J. Crew Tweed Fabric

The color hues in the fabric are one of my favorites and just perfect for fall. That made it easy for me to decide on the other complementary fabrics to use. 

So with these fabrics in mind, I pulled out some patterns. 

Vogue 7975 and 8804 are patterns that mimic the classic Chanel boucle jacket. 

Some possible patterns for the other fabrics.

My initial plan for the mini-wardrobe was:
Tweed jacket

After spending the last two days sewing muslins, I had to change my game plan.

The jacket is still a go but I decided to use Vogue 7975 as base pattern and Vogue 8804 for instructions. The latter, although chock-full of great couture tips, just wouldn't work for my body type. I might have to scrap the pants as I have never sewn one and the muslin I created looked terrible on me. I am not sure if I have time to find the perfect fitting pattern. I still need a bottom so I might have to go with a skirt. As for the dress, I am inclined to scrap that too and make a cardigan instead. This is a work in progress so we'll see what happens! I just hope I finish all four garments in time. 

Thursday, September 5, 2013

Mini-Wardrobe Contest

After wrapping up my summer sewing, I have decided to join the Pattern Review Mini-Wardrobe contest.

Mini-Wardrobe Contest 2013

This is a contest to create a 4-piece wardrobe in 4 weeks. It commenced September 1st and ends September 30. Although the $100 gift certificate is a good incentive, I am more excited with the prospect of creating a fall wardrobe from my stash of fabrics and patterns. Win or lose, I will end up with some new outfits for fall. If my daughter were here, I would definitely create the wardrobe for her but it's hard to sew if my model is not available for fittings. Anyway, I'll be blogging about my progress in real time. Hope you can join me and cheer me on!

Summer Sewing Wrap Up

As promised in Summer's Last Hurrah  here is a gallery of the summer outfits I have sewn this August and September. All were made using my TNT (Tried N' Tested) patterns. In this post I'll tackle Butterick 5450.

There are three reasons why this pattern worked so well for my body type (petite, short torso, small chest):

  1. The pleats on the bodice front and back. Without these pleats, I usually end up with gaping around the neckline.
  2. The empire waistline. The high placement of the waistline eliminates the need for me to grade up in the pattern size when cutting the skirt section.
  3. The absence of bodice darts. The bodice cut is perfect for small breasted women like me.                  

With that said here are the modifications I made to make this pattern really perfect for me:

  1. Darts. I did not cut the skirt darts open as called for in the instructions. Since the skirt was left unlined, I did not care too much for the unfinished mess a cut dart would leave. I pressed the darts  toward the center. 
  2. Zipper. I used invisible zipper instead of regular zipper. This made for a flawless result on the left side seam.       
  3. Lining.
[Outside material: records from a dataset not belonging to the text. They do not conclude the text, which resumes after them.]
Ba7 0.00445 -0.00197 0.00332
Ba8 -0.00423 0.00381 -0.00178
Ba9 -0.00011 0.00063 -0.00165
Ba10 0.00020 -0.00020 -0.00502
Ba11 0.00493 0.00506 -0.00433
Ba12 -0.01525 -0.01544 0.05287
Ba13 -0.00303 -0.00320 0.00062
Ba14 -0.00055 -0.00010 -0.00128
Ba15 -0.00022 -0.00033 -0.00230
Ba16 -0.00425 0.00421 -0.00226
Ba17 -0.00177 0.00471 0.00316
Ba18 0.00419 -0.00431 -0.00163
Ba19 0.00098 -0.00037 -0.00154
Ba20 -0.00022 0.00025 -0.00186

Ba13 moved by 0.01500 0.00000 -0.00001; energy -221689.057764
N1 0.00031 -0.00056 0.00103
N2 0.00610 -0.00210 -0.00252
N3 0.00224 0.00027 0.00215
N4 0.00056 -0.00165 0.00103
N5 0.01215 0.00264 -0.00012
N6 -0.00172 0.00259 -0.00398
N7 -0.00398 -0.00067 -0.00749
N8 -0.00162 -0.00110 -0.00111
V1 -0.00336 -0.00080 -0.00217
V2 -0.00631 0.00297 -0.00611
V3 0.00631 -0.01185 0.01462
V4 0.00240 0.01085 0.00900
Se1 0.00445 0.00000 -0.00043
Se2 -0.00022 0.00000 -0.00026
Se3 0.00694 0.00443 0.00112
Se4 0.00017 0.00001 -0.00030
Se5 -0.00169 -0.00009 0.00080
Se6 -0.00018 0.00000 -0.00005
Se7 0.01200 -0.00798 0.00079
Se8 -0.00023 -0.00008 -0.00046
Se9 -0.00132 0.00012 0.00060
Se10 0.00020 -0.00010 0.00046
Se11 0.00824 0.00758 -0.00294
Se12 -0.00008 0.00028 -0.00080
Se13 0.00110 0.00016 0.00012
Se14 0.00016 0.00005 0.00047
Se15 0.00557 -0.00473 -0.00096
Se16 0.00030 0.00012 -0.00049
Ba1 0.00003 -0.00011 -0.00031
Ba2 -0.00009 0.00048 -0.00392
Ba3 0.00619 -0.00079 -0.00015
Ba4 0.00148 -0.00051 -0.00042
Ba5 -0.00005 0.00010 0.00157
Ba6 -0.00001 -0.00013 -0.00020
Ba7 0.00012 -0.00100 -0.00429
Ba8 -0.00603 -0.00036 0.00021
Ba9 -0.00158 0.00037 0.00065
Ba10 0.00011 -0.00016 0.00047
Ba11 0.00004 0.00012 0.00021
Ba12 0.00144 0.00150 0.00357
Ba13 -0.06788 0.00038 -0.00135
Ba14 -0.00407 0.00027 -0.00065
Ba15 -0.00020 -0.00021 -0.00026
Ba16 -0.00003 0.00012 -0.00019
Ba17 0.00159 -0.00166 0.00390
Ba18 0.01725 0.00045 -0.00040
Ba19 0.00332 0.00067 -0.00068
Ba20 -0.00010 0.00014 0.00027

Ba13 moved by -0.01500 0.00000 0.00001; energy -221689.057758
N1 0.00074 0.00075 -0.00293
N2 -0.00566 0.00152 0.00157
# Simulated properties of Al5Bi2Cl21, polymorph F1 (part 2 of 7)

The nominal charges in Al5Bi2Cl21 are Al +3, Bi +3 and Cl -1. A structure search gave the polymorphs and their orderings their names. “The learned potential” is the interatomic potential of that search. PET-MAD and PET-OMat are open learned potentials, and are named wherever they're used. Our DFT code, like VASP, is a plane-wave DFT code. These logs supplement a report on the compound, whose other calculations supply the inputs that aren't derived here.

F1-1, one ordering of polymorph F1, as relaxed in r²SCAN+rVV10 with no U, in fractional coordinates:
P1; a 10.136, b 10.767, c 13.074, α 87.6, β 89.6, γ 76.0
Al 0.271 0.934 0.327
Al 0.163 0.342 0.819
Al 0.749 0.064 0.683
Al 0.123 0.524 0.596
Al 0.384 0.376 0.007
Al 0.305 0.751 0.549
Al 0.713 0.244 0.456
Al 0.575 0.598 0.980
Al 0.976 0.118 0.862
Al 0.896 0.473 0.419
Bi 0.549 0.813 0.743
Bi 0.477 0.171 0.251
Bi 0.809 0.668 0.176
Bi 0.017 0.935 0.118
Cl 0.920 0.429 0.245
Cl 0.951 0.177 0.031
Cl 0.223 0.156 0.293
Cl 0.740 0.194 0.286
Cl 0.613 0.378 0.010
Cl 0.153 0.390 0.991
Cl 0.189 0.308 0.645
Cl 0.254 0.968 0.502
Cl 0.520 0.066 0.687
Cl 0.980 0.063 0.692
Cl 0.941 0.255 0.460
Cl 0.481 0.252 0.442
Cl 0.441 0.158 0.042
Cl 0.519 0.819 0.952
Cl 0.749 0.930 0.125
Cl 0.287 0.898 0.153
Cl 0.205 0.122 0.855
Cl 0.746 0.118 0.853
Cl 0.769 0.028 0.508
Cl 0.829 0.692 0.381
Cl 0.077 0.743 0.554
Cl 0.538 0.739 0.552
Cl 0.503 0.925 0.326
Cl 0.039 0.948 0.325
Cl 0.041 0.902 0.914
Cl 0.103 0.559 0.770
Cl 0.347 0.597 0.973
Cl 0.807 0.588 0.984
Cl 0.807 0.845 0.722
Cl 0.286 0.807 0.719
Cl 0.319 0.717 0.373
Cl 0.358 0.412 0.182
Cl 0.669 0.464 0.419
Cl 0.125 0.471 0.425
Cl 0.070 0.679 0.143
Cl 0.558 0.628 0.156
Cl 0.603 0.564 0.805
Cl 0.688 0.281 0.630
Cl 0.936 0.335 0.817
Cl 0.392 0.338 0.833
Cl 0.350 0.533 0.589
Cl 0.893 0.525 0.591
Al has 6 Cl at 2.30–2.35 Å; Bi has 6 Cl at 2.67–2.79 Å.
By those neighbours, the Al polyhedra share edges with one another and form isolated groups; the Bi polyhedra share edges with one another and form isolated groups. All the bonds between cations and anions together form sheets.

F1-3, an ordering of polymorph F1, as relaxed in r²SCAN+rVV10 with no U, in fractional coordinates:
P1; a 10.158, b 10.767, c 13.055, α 87.5, β 89.7, γ 76.0
Al 0.279 0.968 0.303
Al 0.144 0.323 0.824
Al 0.557 0.831 0.730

I added skirt lining to two of the dresses as the fabrics used too sheer for my taste.                          

Tools and Techniques Used:

Dubbed as "fast and easy," this pattern was made faster and easier with:

Open Toe Foot

This foot is intended for machine applique or embroidery but I also find it useful for understitching as it gives me an unobstructed view of the seamline while sewing.

Blind Hem Foot

This has made hemming faster and painless! After fiddling with the machine settings, I found the combination that resulted in invisible stitches on the right side of my woven fabric and made sure to note them down: 2.0 for the  stitch width (height of the zigzag stitch), 3.0 for the stitch length (distance between stitches) and 3 for the tension.